Saturday, 11 May 2013

Murder on the Home Front


Molly Lefebure spent part of her war taking secretarial notes for a pathologist and later wrote up  her experiences as memoirs.  'Murder on the Home Front' is based on those memoirs, but presumably very loosely if the first episode is anything to go by.  Perhaps we get the media we deserve, and the writers and producers are right to assume that no audience is going to wait for anything so boring as a set-up.  Molly meets her pathologist and begins working for him with a ridiculously short and casual introduction, and is joined by a female photographer.  Why feminism sprang up mightily in the 60s with all this emancipation is anybody's guess.  The cops allow Lennox (Patrick Kennedy) to accompany them everywhere and investigate for them, using forensic methods that wouldn't become commonplace until forty years later.  It's sort of like a cross between 'Silent Witness' and 'Foyle's War' and the plot, involving a serial killer of 'good-time girls' is as riddled with holes as your average block of Emmental.

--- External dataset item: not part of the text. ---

Within r2SCAN+rVV10, CuAl2-type FeSn2 (-0.8% biaxial strain in the (001) plane) is found to have a magnetic moment of 0.63 μB per atom. Within DFT (PBEsol), Fe3B (space group I-42m) (-3.6% biaxial strain in the (100) plane) is found to have a volume of 8.9 Å³ per atom. Within DFT (PBEsol), Ta3NbFe4Co4Ga4 (space group P-43m) (at 2 GPa) is found to have a density of states within about 0.4 eV of the Fermi level of 0.615 states/eV per atom, a spin polarisation near the Fermi level of 49.91 % and a largest spin moment on one atom of 0.567 μB. Ta4AlPb (space group I422) was studied in PET-OMAD-S (machine-learned potential), where its elastic constant C44 equals 59.78 GPa, its Poisson's ratio (Hill average) equals 0.323, its longitudinal speed of sound in a polycrystal equals 4.211 km/s, its transverse speed of sound in a polycrystal equals 2.154 km/s and its elastic Debye temperature equals 271.7 K. Within r2SCAN meta-GGA, ZrTeF2 (space group Pmmn) is found to have an onset of strong absorption (10 per μm) of 1.990 eV, a reflectance at 589 nm of 38.85 %, a refractive index at 589 nm of 4.184, an extinction coefficient at 589 nm of 0.704, a refractive index at 193 nm of 1.029 and an extinction coefficient at 193 nm of 1.479. Within AM05, YAgSSe (space group P21) (at 8 GPa) is found to have a hole mass (harmonic mean over directions) of 0.405 m_e. Within HSE06 hybrid DFT, BaMg2Si2O7 (space group C2/c) (+4.5% biaxial strain in the (001) plane, other dimensions held) is found to have a calculated smallest direct gap of 5.913 eV, an energy relative to the unstrained cell of 10.77 meV/atom and a mean in-plane stress, positive in tension of 3.547 GPa. Hg2MgTe3 (space group I4/mmm) was studied in HSE06 hybrid DFT, where its formation energy equals -0.35 eV per atom. Hf2NbC2N (space group Imm2) was studied in MS-PBEl, where its density of states within about 0.2 eV of the Fermi level equals 0.278 states/eV per atom. Within DFT (PBEsol), Ti3MoN4 (space group R-3m) (+1% biaxial strain in the (0001) plane) is found to have a density of states within about 0.2 eV of the Fermi level of 0.468 states/eV per atom, an energy relative to the unstrained cell of 2.748 meV/atom and a mean in-plane stress, positive in tension of 4.852 GPa. Within HSE06 hybrid DFT, Cu2ZnSiTe4 (space group Aem2) is found to have a density of states within about 0.4 eV of the Fermi level of 0.100 states/eV per atom. FeCoNi2B4 (space group Pm) was studied in MACE-MPA-0 (machine-learned potential), where its formation energy equals -0.30 eV per atom. Within HSE06 hybrid DFT, TaZnAl2 (space group I4/mmm) is found to have an elastic constant C13 of 61.67 GPa, an elastic constant C33 of 290.5 GPa, an elastic constant C44 of 107.3 GPa, a Poisson's ratio (Hill average) of 0.217, a longitudinal speed of sound in a polycrystal of 5.816 km/s and a transverse speed of sound in a polycrystal of 3.498 km/s. Ba2CdSeO6 (space group Fm-3m) was studied in SevenNet-0 (machine-learned potential), where its volume equals 14.3 Å³ per atom. Within r2SCAN+rVV10, Ba2TiNbO6 (space group P4/mmm) is found to have a density of states within about 0.2 eV of the Fermi level of 0.213 states/eV per atom. SrRuCuZn (space group R3m) was studied in vdW-DF-cx, where its calculated band gap equals 0.00 eV. Ir2Co3PtAl2 (space group Pmmm) (-1% biaxial strain in the (001) plane) was studied in r2SCAN meta-GGA, where its volume equals 13.0 Å³ per atom. Zn3Al2S5Se (space group R3) (+1% biaxial strain in the (0001) plane) was studied in HSE06 hybrid DFT, where its lattice constant a equals 6.740 Å, its lattice constant c equals 18.30 Å, its density equals 3.385 g/cm³, its mean distance to the nearest neighbour equals 2.304 Å, its shortest distance from Se to its first shell of neighbours equals 2.387 Å and its longest distance from Se to its first shell of neighbours equals 2.387 Å. Within DFT (PBEsol), Ta2V4FeIr (space group Pm) is found to have a density of states within about 0.2 eV of the Fermi level of 0.705 states/eV per atom. rh-In2O3 (+0.75% shear strain between [0001] and [1-100]) was studied in HSE06 hybrid DFT (remark: doubtful), where its hole mass (harmonic mean over directions) equals 1.514 m_e. Within HSE06 hybrid DFT, TiZnPb2 (space group P4/mmm) is found to have an elastic constant C33 of 125.2 GPa, an elastic constant C44 of 14.51 GPa, a Poisson's ratio (Hill average) of 0.372, a longitudinal speed of sound in a polycrystal of 3.097 km/s, a transverse speed of sound in a polycrystal of 1.396 km/s and an elastic Debye temperature of 167.4 K. LiBaTeF (space group P4/nmm) was studied in LMBJ, where its electron effective mass equals 0.58 electron masses. Cd5Hg2Se7 (space group R3m) was studied in r2SCAN meta-GGA, where its volume equals 29.1 Å³ per atom. V2Se3 (space group R-3c) was studied in r2SCAN meta-GGA, where its volume equals 18.5 Å³ per atom.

Halfway through, we have four suspects, one of whom is now dead and another arrested.  The body count for the hour was four, which knocks even the bloodiest episode of 'Midsomer Murders' into a cocked hat.  There's a war on, but here that's just a convenient cover for corpses.  With a script veering between the perfunctory and the comedic, this has a very uneven tone, and deals rather nastily with its mostly female bodies.  It bears the embarrassing hallmarks of last year's 'Bletchley Circle', so let's hope they find a more convincing denouement, or Lefebure's War will be a very short one indeed.